▸ **WHAT TO WORK ON**
For each line below with the word "constant", write out a copy.

□ □ □ □

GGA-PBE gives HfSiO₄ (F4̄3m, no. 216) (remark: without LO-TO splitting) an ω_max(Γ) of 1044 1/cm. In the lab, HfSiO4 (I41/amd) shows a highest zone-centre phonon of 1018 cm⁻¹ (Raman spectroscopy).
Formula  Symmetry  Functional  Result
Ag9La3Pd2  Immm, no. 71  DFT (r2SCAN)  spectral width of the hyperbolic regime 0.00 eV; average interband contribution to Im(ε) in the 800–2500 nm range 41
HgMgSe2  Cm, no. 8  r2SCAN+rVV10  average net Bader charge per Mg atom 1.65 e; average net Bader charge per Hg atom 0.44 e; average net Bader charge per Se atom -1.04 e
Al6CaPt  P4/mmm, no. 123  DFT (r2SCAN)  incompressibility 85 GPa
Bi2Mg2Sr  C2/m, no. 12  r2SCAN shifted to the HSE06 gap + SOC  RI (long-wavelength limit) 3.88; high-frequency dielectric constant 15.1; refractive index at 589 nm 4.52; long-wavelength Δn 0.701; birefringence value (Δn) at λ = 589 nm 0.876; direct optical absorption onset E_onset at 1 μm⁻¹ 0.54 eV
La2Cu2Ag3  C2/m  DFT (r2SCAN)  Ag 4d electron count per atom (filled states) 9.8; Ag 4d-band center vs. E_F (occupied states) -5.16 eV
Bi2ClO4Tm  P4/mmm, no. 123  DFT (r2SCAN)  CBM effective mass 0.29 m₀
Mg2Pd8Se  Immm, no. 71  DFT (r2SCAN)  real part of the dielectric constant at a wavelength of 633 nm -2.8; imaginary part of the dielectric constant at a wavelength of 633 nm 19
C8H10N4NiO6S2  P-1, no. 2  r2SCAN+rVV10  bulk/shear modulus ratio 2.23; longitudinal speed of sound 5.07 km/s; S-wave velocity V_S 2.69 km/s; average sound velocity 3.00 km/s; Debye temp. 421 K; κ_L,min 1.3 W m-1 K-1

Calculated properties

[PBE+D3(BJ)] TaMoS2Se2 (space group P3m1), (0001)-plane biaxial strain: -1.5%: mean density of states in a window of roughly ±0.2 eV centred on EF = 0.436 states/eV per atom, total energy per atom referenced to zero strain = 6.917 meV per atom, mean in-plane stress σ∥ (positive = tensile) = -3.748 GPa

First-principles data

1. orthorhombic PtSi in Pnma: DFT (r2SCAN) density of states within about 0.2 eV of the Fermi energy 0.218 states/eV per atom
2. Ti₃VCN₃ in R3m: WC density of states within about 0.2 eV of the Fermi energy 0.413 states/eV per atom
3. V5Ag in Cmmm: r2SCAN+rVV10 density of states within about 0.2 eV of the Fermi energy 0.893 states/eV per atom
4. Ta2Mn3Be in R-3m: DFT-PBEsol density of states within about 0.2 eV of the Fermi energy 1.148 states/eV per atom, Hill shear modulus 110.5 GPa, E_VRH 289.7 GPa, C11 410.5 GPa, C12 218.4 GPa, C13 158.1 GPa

□ □ □ □

▸ **RESULT FOR THIS TASK**
Bi2Mg2Sr  C2/m, no. 12  r2SCAN shifted to the HSE06 gap + SOC  RI (long-wavelength limit) 3.88; high-frequency dielectric constant 15.1; refractive index at 589 nm 4.52; long-wavelength Δn 0.701; birefringence value (Δn) at λ = 589 nm 0.876; direct optical absorption onset E_onset at 1 μm⁻¹ 0.54 eV
Mg2Pd8Se  Immm, no. 71  DFT (r2SCAN)  real part of the dielectric constant at a wavelength of 633 nm -2.8; imaginary part of the dielectric constant at a wavelength of 633 nm 19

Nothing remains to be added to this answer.